Some of the words that I have been holding in my heartbowl this week:
Satisfaction
Beginning
Balance
Integration
Solitude
Silence

Gratitude List:
1. Chance Encounter #1: Just as I was walking into the center on Monday, I crossed paths with an old friend who just happened to be on solitary silent retreat at the Center for the exact same days that I was.  We greeted each other, entered silence, passed each other throughout the days there, and held a short written conversation with a plan to meet and converse about our retreat experiences on Wednesday morning.  What a gift!  What a holy coincidence. (Some people say there are no coincidences.  I think there are holy coincidences–chance experiences that we mold and turn into holy or sacred moments.)
2. Chance Encounter #2: In the evening of my second day, as I was deeply into a collage meditation in the Ignatian Room in the basement, a pair of women caught my attention to ask how to register.  Bonnie had gone home for the day, and these women were new and didn’t know what to do.  I helped them find their registration sheets, find their way to their room, and figure out when dinner was.  They were sweetly grateful.  I found them again yesterday morning, and broke my silence to talk with them.  They are Sisters of Mercy, both of them former teachers, still educators.  They were delighted to talk together about the vocation of education, and they told me that they will add me and my students to their centering prayer times in the evenings.  Another supremely holy moment, a brilliant moment.  They embraced me and kissed me and blessed me, and I will carry my encounter with Sister Mary Clare and Sister Bridget into my summer and into my teaching.
3. Vanilla ice cream and berries–strawberries and freshly-picked black raspberries.
4. Settling into home with my guys.  Re-integration is a noisy and sometimes conflicted affair, but pleasant and delightful nonetheless.
5. The new project is born.  This seed has been a long time germinating, but during retreat it sprang up fiercely and vividly.  It will take a lot of nurture to see it to completion, but I feel prepared for the task.

In Beauty may we walk!

Seeking Solitude

DSCN8116
In a couple hours, I will be heading up to the Jesuit Center for three days of solitude.  I will not write on the blog until I return.

Gratitude List:
1. Wandering and pondering
2. Solitude and silence
3. Memory and dream
4. Reflection and contemplation
5. Re-imagining

May we walk in Beauty!

Sleeping Out of Doors

Little Sister

Gratitude List:
1. (What has held you?) Falling asleep to the sound of crickets and peepers, watching the fireflies twinkling in the feathery leaves of the walnut tree.  I have been reading of their decline, but have not noticed it here in the Hollow.  If anything, this year they are more prolific.
2. (What satisfies?) Watching how the children made an immediate home in the big tent, how they long to live outside.
3. (What delights?) My seven-year-old taskmaster.  Yesterday, it was all I could do to catch a moment to myself.  If I wandered away from the garage, he would find me and give me a ticket: No Parking, and tell me to get back to cleaning the garage for Monday’s shares.  He claimed he wanted to help, and he certainly did help quite a bit, but he also sat on a chair and “suggested” the next thing that I should do.
4. (Where did you meet the Great Mystery?) In flavorful food, in the morning sun on walnut leaves, in the whispery sound of a small person playing behind me.
5. (What draws you forward?) Three days of solitude approach.  I leave tomorrow morning for the Jesuit Center.  What an excited little monk-person I am.  How will I find stillness when I am squirming so much with the very anticipation?  (I think I will manage.)

May we walk in Beauty!

Panda and Panther

Panda and Panther
I am rather proud of these two paintings which I managed despite the fact that the canvases constantly twitched and squinted.  Panther requested that I paint green eyes on his eyelids, which meant that he went around with his eyes closed for a while.  When he smudged his paint, he touched it up himself.  He has requested that we buy ourselves a family set of face paints.

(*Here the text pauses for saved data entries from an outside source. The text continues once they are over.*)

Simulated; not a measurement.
{"formula": "Rb2MgMnCl6", "space_group": "R-3m", "property": "effective masses", "method": {"name": "r²SCAN+U+rVV10 without spin–orbit coupling or phonons, as the bare bands' conductivity masses, averaged over each edge's carriers at 300 K", "program": "The DFT code and BoltzTraP2 26.3.1"}, "notes": ["A carrier's mass is the harmonic mean over directions.", "The distance to the next band is the least at one k-point, among the states within 0.1 eV of the edge.", "The masses are averaged over magnetic domains.", "The moments are held in their order, which a real crystal may have lost at 300 K. Another order, even of nearly the same energy, can halve or double a heavy mass.", "Values are capped at 50 mₑ. A heavier mass is only rough, and the interpolation's noise can make it far too light.", "These masses can depend strongly on the U, and with the same U two codes differed by a quarter in one of our tests. Real carriers in such a crystal may hop as small polarons, which are left out.", "The remaining notes are on the crystal's structure and ground state.", "In our tests on five chlorides and bromides, the gap in r²SCAN with a U was up to 1.5 eV too narrow.", "r²SCAN+U+rVV10 can choose the wrong magnetic order, or give one to a crystal that really has none."], "caution": "Some of these results are doubtful; see the notes after them.", "structure": {"cell": {"a": 7.059, "c": 35.593}, "sites": [["Rb", "6c", 0, 0, 0.1256], ["Rb", "6c", 0, 0, 0.291], ["Mg", "6c", 0, 0, 0.4131], ["Mn", "3a", 0, 0, 0], ["Mn", "3b", 0, 0, 0.5], ["Cl", "18h", 0.1624, 0.8376, 0.4564], ["Cl", "18h", 0.167, 0.833, 0.0409]], "relaxed_in": "r²SCAN+U+rVV10 (U = 1.7 eV on Mn)", "starting_structure": "a calculated one from the Alexandria database"}, "values": {"electron_mass_mₑ": 10, "electron_masses_by_direction_mₑ": {"in the ab plane": 7.2, "along c": "over 50"}, "electron_density_of_states_mass_mₑ": 8.7, "effective_density_of_conduction_states_at_300_K_per_cm3": 6.5e+20, "distance_to_the_next_conduction_band_of_its_spin_eV": 0.0, "hole_mass_mₑ": 3.7, "hole_masses_by_direction_mₑ": {"in the ab plane": 2.5, "along c": "over 50"}, "hole_density_of_states_mass_mₑ": 5.3, "effective_density_of_valence_states_at_300_K_per_cm3": 3.1e+20, "distance_to_the_next_valence_band_of_its_spin_eV": 0.07}, "ground_state": {"method": "r²SCAN+U+rVV10", "program": "dft", "energy_above_hull_meV_per_atom": 5, "magnetic_order": "antiferromagnetic"}, "notes_on_the_results": {"notes": ["Electrons: 7.15 mₑ in the ab plane and 140 along c, with a harmonic mean of 10.5. Their density-of-states mass, with all bands and valleys, is 8.72 mₑ. At the edge's own wavevector, the next band of its spin lies 0.05 eV higher. Among the states within 0.1 eV of the edge, that vertical distance falls to zero.", "Holes: 2.45 mₑ in the ab plane and 510 along c, with a harmonic mean of 3.67. Their density-of-states mass, with all bands and valleys, is 5.30 mₑ. At the edge's own wavevector, the next band of its spin lies 0.17 eV lower. Among the states within 0.1 eV of the edge, that vertical distance falls to about 0.07 eV.", "The magnetic cell is twice as large as the crystal's primitive cell. That folds the bands, so the next band can be the same one, brought from another wavevector.", "The remaining notes are on the crystal's structure and ground state.", "The spins lie 7.1 Å or more apart and hardly couple, so they would be paramagnetic at all but the lowest temperatures."], "on_the_method": {"known_error": "We have no test on magnets or on bands as narrow as its electrons' and holes', whose masses depend strongly on the functional and the U, and whose real carriers often hop as small polarons."}}, "run_times": {"this_property": ["r²SCAN+U+rVV10 single point with band energies, 8 runs (40 atoms, 54 k-points, spin-polarised): from 80 s (bands at 20 k-points) to 5.3 min (bands at 160 k-points) on 16 vCPUs, summing to 31 min.", "BoltzTraP2, band interpolation and Boltzmann transport (40 atoms, 22 bands, 381 irreducible k-points): 4 s on 4 vCPUs (Intel Xeon).", "Together these used 8.2 vCPU-hours."]}}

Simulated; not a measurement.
{"formula": "Rb3LaNp2Te6", "space_group": "C2/m", "property": "magnetic ground state among collinear orders", "method": {"name": "r²SCAN+rVV10", "program": "dft", "known_error": "On compounds of Ce, Yb and the actinides in our tests, it told rightly whether a magnet has a net moment or is an antiferromagnet in 29 of 41, and gave moments to 30 of 43 that have no magnetic order."}, "notes": ["The moments are spins alone, and a site's is that within a sphere whose radius is about 0.4 of its atom's shortest bond.", "A label such as Te1 counts that element's sites, in the structure's order.", "A partly filled 5f shell has several states in r²SCAN, and a calculation can end in one that is up to 0.1 eV per atom above the lowest, with another gap and another ranking of the magnetic orders.", "The moments on neptunium are the spins alone, without the orbital moment, which opposes the spin and is usually as large or larger. The real moments on neptunium, and their order, may be quite different, or they may vanish.", "Spin–orbit coupling, which is left out, splits the 5f bands of neptunium, and may change the band gap markedly.", "With moments on an open 5f shell, the gap in r²SCAN+rVV10 was typically one to two thirds of HSE06's in our tests, both without spin–orbit coupling, which may narrow them."], "caution": "Some of these results are doubtful; see the notes after them.", "values": {"magnetic_order": "ferromagnetic", "kind_of_order_is_decided_in_this_method": false, "net_moment_μB_per_formula_unit": 8.0, "magnetisation_T": 0.2, "site_moments_μB": {"Np": 3.86, "Te1": -0.03, "Te2": -0.03}, "list_of_orders": [{"order": "spins opposed in half of the Np–Np pairs at 4.64 Å, none at 4.66 Å and half at 8.83 Å", "energy_meV_per_magnetic_atom": -16.3}, {"order": "spins opposed in none of the Np–Np pairs at 4.64 Å, all at 4.66 Å and none at 8.83 Å", "energy_meV_per_magnetic_atom": -15.6}, {"order": "spins opposed in none of the Np–Np pairs at 4.64 Å, all at 4.66 Å and all at 8.83 Å", "energy_meV_per_magnetic_atom": -14.7}, {"order": "spins opposed in half of the Np–Np pairs at 4.64 Å, all at 4.66 Å and half at 8.83 Å", "energy_meV_per_magnetic_atom": -14.5}, {"order": "parallel spins", "energy_meV_per_magnetic_atom": 0}, {"order": "spins opposed in all of the Np–Np pairs at 4.64 Å, none at 4.66 Å and none at 8.83 Å", "energy_meV_per_magnetic_atom": 200}]}, "structure": {"cell": {"a": 8.038, "b": 13.952, "c": 8.845, "beta": 107.77}, "sites": [["Rb", "2a", 0, 0, 0], ["Rb", "4g", 0, 0.335, 0], ["La", "2d", 0, 0.5, 0.5], ["Np", "4h", 0, 0.1669, 0.5], ["Te", "4i", 0.2301, 0, 0.707], ["Te", "8j", 0.2385, 0.3311, 0.708]], "relaxed_in": "r²SCAN+rVV10", "starting_structure": "a calculated one from the Alexandria database"}, "ground_state": {"method": "r²SCAN+rVV10", "program": "dft", "energy_above_hull_meV_per_atom": 1}, "notes_on_the_results": {"notes": ["By their coarse meshes of k-points, the list's energies can be several meV off.", "The magnetic order is undecided, since the states that were compared may fill their orbitals differently. The values are for the one that ends lowest.", "This is the lowest state found from ten collinear starts. The list's distances and energies, per Np, are from rougher runs with fewer k-points, on the structure relaxed from parallel spins. With the two compared states relaxed and with the full k-points, the best other state (spins opposed in none of the pairs at 4.64 Å, all at 4.66 Å and none at 8.83 Å) lies 2.4 meV per Np higher. The gap depends on the magnetic order: on the k-points of the final runs in r²SCAN+rVV10, an order with opposed spins at +2.4 meV per Np has a gap about 0.3 eV wider than the given order's. The list leaves out further states, from −0.1 up.", "The rougher runs and the final ones disagree by far more than their k-points explain, so they probably reached different fillings of the orbitals. So the differences from parallel spins in the list aren't couplings of the spins, and the order is in doubt.", "Its bands and formation energy have no values with spin–orbit coupling, since the further runs for that didn't find the crystal's gap again, even without the coupling.", "The sizes of their spin moments in μB with the coupling, and in brackets without it, are: Np 3.72 (3.84), net 7.75 (8.00) per formula unit."]}}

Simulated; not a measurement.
{"formula": "Ca2AuZn2", "space_group": "C2/m", "property": "optical response and colour of a metal", "method": {"name": "r²SCAN", "program": "dft", "known_error": "In our tests on 21 metals, its reflectance near 633 nm missed the measured one by 4 percentage points in the median, but by 19 to 28 in copper, TiN and AuAl₂, and in an earlier test by 38 in VN."}, "notes": ["The spectrum is that of independent particles, without local fields or spin–orbit coupling. The free electrons' damping isn't calculated, but taken as 0.1 eV. The transitions between bands are smeared by 0.1 eV, and their lifetimes, which would smooth peaks and dips, are left out.", "A reflectance is a flat surface's at normal incidence, and the colour is that of its mirror reflection in daylight. They and ε are means over polarisations. The film is free-standing and has that mean ε, and the sunlight is AM1.5G. The sphere is far smaller than the wavelength, and a value for a range is a mean over photon energy.", "r²SCAN puts the filled d bands of Au too high, so any transitions from them begin too low, in a true metal by some tenths of an eV.", "The lowest plasmon is taken as the first energy at which ε₁ rises through zero with an ε₂ under 2, or under 5 if that zero is sharp. The strongest peak of energy loss can lie far higher. Over 8 eV ε₁ often grazes zero, so the plasmon can be many eV wide, and another zero could have counted. Its energy hasn't been tested against measurement."], "values": {"unscreened_plasma_energy_of_free_electrons_eV": 3.81, "least_unscreened_plasma_energy_over_polarisations_eV": 2.76, "polarisation_of_plasmon_and_onset": "in the direction in which the crystal conducts best", "lowest_plasmon_eV": 11.13, "interband_onset_eV": null, "reflectance_percent": {"450 nm": 58, "550 nm": 64, "633 nm": 69, "650 nm": 69}, "permittivity_at_633_nm": {"ε1": -11, "ε2": 12}, "interband_ε2": {"0.5 eV": 106, "0.75 eV": 60, "1 eV": 33, "1.25 eV": 20, "1.5 eV": 16, "2 eV": 11, "3 eV": 5.5, "5 eV": 4.0}, "plasmonic_quality_−ε1/ε2_at_633_nm": 0.92, "colour_CIELAB": {"L*": 84, "a*": 3, "b*": 5, "C*": 6}, "sunlight_absorbed_by_an_opaque_piece_percent": 30, "daylight_through_a_10_nm_film_percent": 38, "width_of_hyperbolic_range_eV": 0.0, "absorption_of_a_small_sphere_in_water_um2_per_um3": {"400 to 700 nm": 29, "700 to 1350 nm": 4.7}, "mean_interband_ε2_from_800_to_2500_nm": 42}, "structure": {"cell": {"a": 10.693, "b": 4.402, "c": 10.983, "beta": 116.19}, "sites": [["Ca", "4i", 0.0141, 0, 0.3365], ["Ca", "4i", 0.1985, 0, 0.1173], ["Au", "4i", 0.2788, 0, 0.6611], ["Zn", "4i", 0.3586, 0, 0.4449], ["Zn", "4i", 0.4903, 0, 0.11]], "relaxed_in": "r²SCAN", "starting_structure": "a calculated one from the Alexandria database"}, "ground_state": {"method": "r²SCAN", "program": "dft", "energy_above_hull_meV_per_atom": 40, "magnetic_order": "none"}, "notes_on_the_results": {"notes": ["The free electrons' plasma energy is 3.81 eV (4.7 along b, 3.7 nearly perpendicular to the ab plane and 2.8 at 4° from a). The plasmon is given for light polarised in the direction in which the crystal conducts best. That polarisation's ε₁ first rises through zero at 4.21 eV, but with an ε₂ of 2.5 that is too damped to count as a plasmon. With such a loss a zero counts only if its width is under a fifth of its energy, and this one's width is 1.20 eV. The lowest zero that is sharp, or has little loss, is the plasmon at 11.13 eV.", "Up to 8 eV, the mean ε₂ of the transitions between bands has a local peak of 4.9 at 5.5 eV. For light polarised in the direction in which the crystal conducts best, the ε₂ of the transitions between bands is already over 1 at 0.3 eV, the lowest energy that is looked at, so no onset is given. A clear window, in which it stays under 1 just above the plasmon, is looked for only where the plasmon lies under 5 eV.", "At 633 nm, depending on the polarisation, the reflectance runs from 67 to 71%, a contrast of 4 points.", "Between 0.5 and 5 eV, a small sphere of it in water absorbs with its most prominent peak at 3.56 eV, where its cross-section for each volume is 122 μm² per μm³ and ε is −3.3 + 2.5i for the polarisation that absorbs most. The sphere's plasmon needs ε₁ near −3.5 and a small ε₂.", "From 4.21 eV to 4.70 eV, ε₁ is negative for one polarisation and positive for another, and that is the widest of several such stretches. But to count as hyperbolic it has to be larger in size than ε₂ in both, and no such range is 0.05 eV wide. Within that stretch it comes nearest at 4.43 eV, where ε is −0.74 + 2.7i nearly perpendicular to the bc plane and 0.86 + 3.1i along b."]}, "run_times": {"this_property": ["r²SCAN single point with independent-particle optics (10 atoms, 288 k-points, 144-point k-mesh for the optics, 151 bands, k·p interpolation between the k-points): 35 s on 16 vCPUs (AMD EPYC)."]}}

I think I will.

Gratitude List:
1. A day of play
2. Public spaces that are created specifically for children. (Yes, I know it’s a lucrative business.  Still, the Hands on House is particularly well done.  My boys were some of the older ones there, and they became obsessed with keeping the factory room tidied and organized.)
3. The determination of a small child to participate in the cleaning of the garage, the preparation for the first share of the season on Monday.
4. Mist in the mornings.  Makes me want to hike to Rivendell.
5. Courage, which I think is different than bravery, because the courageous person recognizes that she is terrified, but she takes the next breath anyway.  I have friends who are deeply courageous, though perhaps they don’t realize how deeply courageous they are.  (Root is couer = Heart.) I want to start a poem like Mary Oliver’s “Wild Geese,” only to say:
You do not have to be brave.
You only have to fill your aching lungs with one more breath.
You do not have to wait until you no longer feel afraid.
You only have to step from this moment into the next one.

May we walk in Beauty, in Couer-age.

Fire and Water

Fire

Today is St. John’s Day.  Fire and Water.  Bonfire and baptism.  Transformation.

Gratitude List:
1. (What do you hear?) On a morning heavy with rain in the air, the sound of a train in the deep distance, near the River.
2. (What gives you fire?) Clearing spaces for the projects at hand.  If you want to make a fire in the woods of your life, you have to clear away the brush and detritus, eh?
3. (What cleanses and transforms you?) A fresh start every morning.  Tabula rasa.  Solitude.
4. (What has been hard?) Juggling family and personal writing and being part of the farm and scheduling school prep and finding time to be with friends.  When I lay it out like this, the thing that I find really frustrating–the juggling–brings me a list of all the things that I am most grateful for.
5. (What will you pay attention to today?) I am going to listen especially carefully for the source moments of conflict between the boys so that I can help them work it through rather than simply reacting.

May we walk in Beauty!

It’s wildlife dreams right now.  The other night I was trying to distract three hungry swimming bears from eating my friends.  Last night, skunks and badgers.  Oh, and a baby bear.  And puppies.  Somebody had one of the baby skunks on the table in a little wooden baby chair.  It was sitting back and enjoying all the little tidbits it was being fed.  I found the other one, and a black and white puppy, wandering around the yard near the badger nest, and thought I would make a joke about two black and white puppies.  It was really funny in my dream.  The mother badger (or stoat?) was taking care of a bear cub among her babies.  At first I thought it was a giant rabbit, but it turned out to be a bear.

St. John’s Eve

Tea
And here is the tea I made using the three roots I harvested, along with a few others I had in my cupboard, and some slices of ginger root as well.  Roots teas are simmered rather than steeped, and my kitchen smelled earthy and wholesome during the process.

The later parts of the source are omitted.